Remember I am an awful classic cross country skier. Me and long sticks on my feet with poles attached to my hands usually end up in a tangled mess. How can a person really control all that equipment?

I stood at the top of the easiest run at the Porkies. Not nervous. Not afraid. Not knowing how to control my speed. Rachel was coaching me, and giving me the rundown. But I wasn't really paying attention. I just wanted to go down the hill. So I went. Often times laying on my skis, my belly, upside down on my back or a sequential combination of those and other positions. "I'm going to have bruises."

After a couple runs like that, I decided to listen to some pointers from my skier friends. Blah blah this and blah blah that. I gradually progressed throughout the day with no major crashes except for my ski falling off my boot while I was on the chair lift. Luckily it turned and got stuck in the trees so I didn't have to walk the whole way down the mountain to find a runaway ski. Thank you to the man who pulled it out of the snow for me.

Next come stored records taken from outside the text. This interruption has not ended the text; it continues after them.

First-principles data

## cubic InP(110) with a cubic RuAl(110) overlayer
r²SCAN+rVV10 results
shortest distance across the interface: 2.26 Å
interfacial dipole shift: 0.391 eV

## orthorhombic ZrO₂(100) with a hexagonal YSi₂(10-11) overlayer
r²SCAN+rVV10 results
shortest distance across the interface: 1.69 Å
interfacial dipole shift: -0.0591 eV

## cubic CaTe(100) with a cubic Cu(100) overlayer
r²SCAN+rVV10 results
shortest distance across the interface: 2.65 Å
interfacial dipole shift: 1.38 eV

## tetragonal AcOBr(001) with a cubic PrB₆(111) overlayer
r²SCAN+rVV10 results
shortest distance across the interface: 3.05 Å
interfacial dipole shift: 0.393 eV

## P63/mmc TaS2(0001) on P63/mmc InGaO3(0001)
r²SCAN+rVV10 results
shortest distance across the interface: 3.14 Å
interfacial dipole shift: -0.165 eV

## trigonal SrZn₂As₂(0001) with a hexagonal Ru₇B₃(0001) overlayer
r²SCAN+rVV10 results
shortest distance across the interface: 2.38 Å
interfacial dipole shift: 0.488 eV

## C2/m Ni3Sn4(100) on Immm Sr2PdO3(001)
r²SCAN+rVV10 results
shortest distance across the interface: 1.88 Å
interfacial dipole shift: 1.89 eV

## cubic BP(111)B with a hexagonal La(0001) overlayer
r²SCAN+rVV10 results
shortest distance across the interface: 2.98 Å
interfacial dipole shift: -1.58 eV

## orthorhombic SrCaSi(001) with a cubic Na(100) overlayer, coincidence cell 3
r²SCAN+rVV10 results
shortest distance across the interface: 2.93 Å
interfacial dipole shift: 0.582 eV

## cubic CaO(100) with a hexagonal Dy(10-11) overlayer
r²SCAN+rVV10 results
shortest distance across the interface: 2.35 Å
interfacial dipole shift: 2.85 eV

## Fm-3m Pt(111) on Pmn21 AgCd2GaS4(100)
r²SCAN+rVV10 results
shortest distance across the interface: 2.31 Å
interfacial dipole shift: 0.515 eV

## hexagonal WSe₂(0001) with a rhombohedral AlF₃(0001) overlayer, coincidence cell 2
r²SCAN+rVV10 results
shortest distance across the interface: 3.09 Å
interfacial dipole shift: -0.0644 eV

## trigonal GeO₂(01-11) with a tetragonal MoSi₂(001) overlayer, coincidence cell 2
r²SCAN+rVV10 results
shortest distance across the interface: 1.63 Å

## tetragonal InGaAs₂(100) [zincblende (110)] with a hexagonal C(0001) overlayer
r²SCAN+rVV10 results
shortest distance across the interface: 3.47 Å
interfacial dipole shift: -0.365 eV

## hexagonal CaP(10-10) with a tetragonal MoO₂(101) overlayer
r²SCAN+rVV10 results
shortest distance across the interface: 2.20 Å
interfacial dipole shift: 0.474 eV

## tetragonal Zr₃GeO₈(101) with a hexagonal WC(11-20) overlayer
r²SCAN+rVV10 results
shortest distance across the interface: 1.93 Å
interfacial dipole shift: 1.29 eV

## rhombohedral B₆P(0001) with a cubic Ag(111) overlayer
r²SCAN+rVV10 results
shortest distance across the interface: 2.19 Å
interfacial dipole shift: -0.726 eV

## trigonal BaMg₂Bi₂(0001) with a hexagonal YCu₅(0001) overlayer
r²SCAN+rVV10 results
shortest distance across the interface: 2.82 Å
interfacial dipole shift: 1.12 eV

## Im-3m Ta(100) on Pmn21 Ag3PS4(110)
r²SCAN+rVV10 results
shortest distance across the interface: 2.39 Å
interfacial dipole shift: -1.09 eV

## orthorhombic AlGaN₂(010) [wurtzite (10-10)] with a cubic Co(100) overlayer
r²SCAN+rVV10 results
shortest distance across the interface: 2.03 Å
interfacial dipole shift: -0.0264 eV

## hexagonal BaAgP(10-10) with a monoclinic ZrTe₃(001) overlayer
r²SCAN+rVV10 results
shortest distance across the interface: 2.84 Å
interfacial dipole shift: 1.18 eV

## Fm-3m Cu(100) on I-42d ZnSnP2(100)
r²SCAN+rVV10 results
shortest distance across the interface: 2.19 Å
interfacial dipole shift: -0.315 eV

## tetragonal ZnSnAs₂(100) with a cubic PrCd(100) overlayer
r²SCAN+rVV10 results
shortest distance across the interface: 2.75 Å
interfacial dipole shift: -1.04 eV

## orthorhombic BaB₂Se₆(001) with a cubic ScS(100) overlayer
r²SCAN+rVV10 results
shortest distance across the interface: 2.65 Å
interfacial dipole shift: -1.72 eV

## P63/mmc Cr2AlC(10-10) on Pmn21 AgCd2GaS4(010)
r²SCAN+rVV10 results
shortest distance across the interface: 2.37 Å
interfacial dipole shift: -0.514 eV

## trigonal SiO₂(10-11) with a cubic BaSe(100) overlayer, coincidence cell 2
r²SCAN+rVV10 results
shortest distance across the interface: 2.27 Å

## tetragonal BiOF(001) with a rhombohedral Y₂C(0001) overlayer, coincidence cell 2
r²SCAN+rVV10 results
shortest distance across the interface: 2.30 Å
interfacial dipole shift: -0.299 eV

## cubic HgF₂(100) with a rhombohedral Zr₃O(10-11) overlayer
r²SCAN+rVV10 results
shortest distance across the interface: 1.93 Å
interfacial dipole shift: -3.71 eV

## Pm-3m ZrRu(110) on I41/amd HfSiO4(101)
r²SCAN+rVV10 results
shortest distance across the interface: 2.23 Å
interfacial dipole shift: 2.06 eV

## cubic MgAl₂O₄(100) with a tetragonal Y₂BiO₂(001) overlayer
r²SCAN+rVV10 results
shortest distance across the interface: 2.13 Å

## orthorhombic Al₄CO₄(110) with a cubic Pt(111) overlayer
r²SCAN+rVV10 results
shortest distance across the interface: 2.04 Å
interfacial dipole shift: 0.194 eV

## rhombohedral Bi₂Te₃(0001) with a hexagonal VP(10-10) overlayer
r²SCAN+rVV10 results
shortest distance across the interface: 2.54 Å
interfacial dipole shift: 0.179 eV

## a-SiO$_{2}$ with 4.1 OH/nm², etch step (*O)2SiF(OH) + HCl(g) → (*O)SiClF(OH) + *OH (HCl breaking the Si-O back bond), initial bond lengths at one Si site: Si–F 1.59 Å, Si–O 1.59, 1.61, 1.63 Å, cell area 1.45 nm²
r²SCAN+rVV10 results
remark: not checked against measurements; one patch of a glass that a learned potential made; one site of one small amorphous model; the reference surface relaxed to a lower form; the surface is metastable, as it has a lower form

I did pretty well, though. I felt like a skier by the end of the day, when at the beginning I just felt like a snowboarder who really didn't know what they were doing and looking like a total idiot on the hill. I could see people laugh at me, and I wanted to shout, "I'm a snowboarder! Really! I'm just learning this sport!"

But I did feel like a skier for a little bit there, and at the end of the day, my skier friends asked me if I was ready to burn my snowboard and buy some ski boots. No, I'm not. Skiing is all right. It got fun after I was done feeling like I wanted to give up. So just let me be a snowboarder, and I will try not to make fun of you for being a skier.

So to all my skier friends, I can see why you like to go down the hill on two sticks, but I prefer to shoot down on a plank without holding on to two poles that I don't use anyway. Let it snow.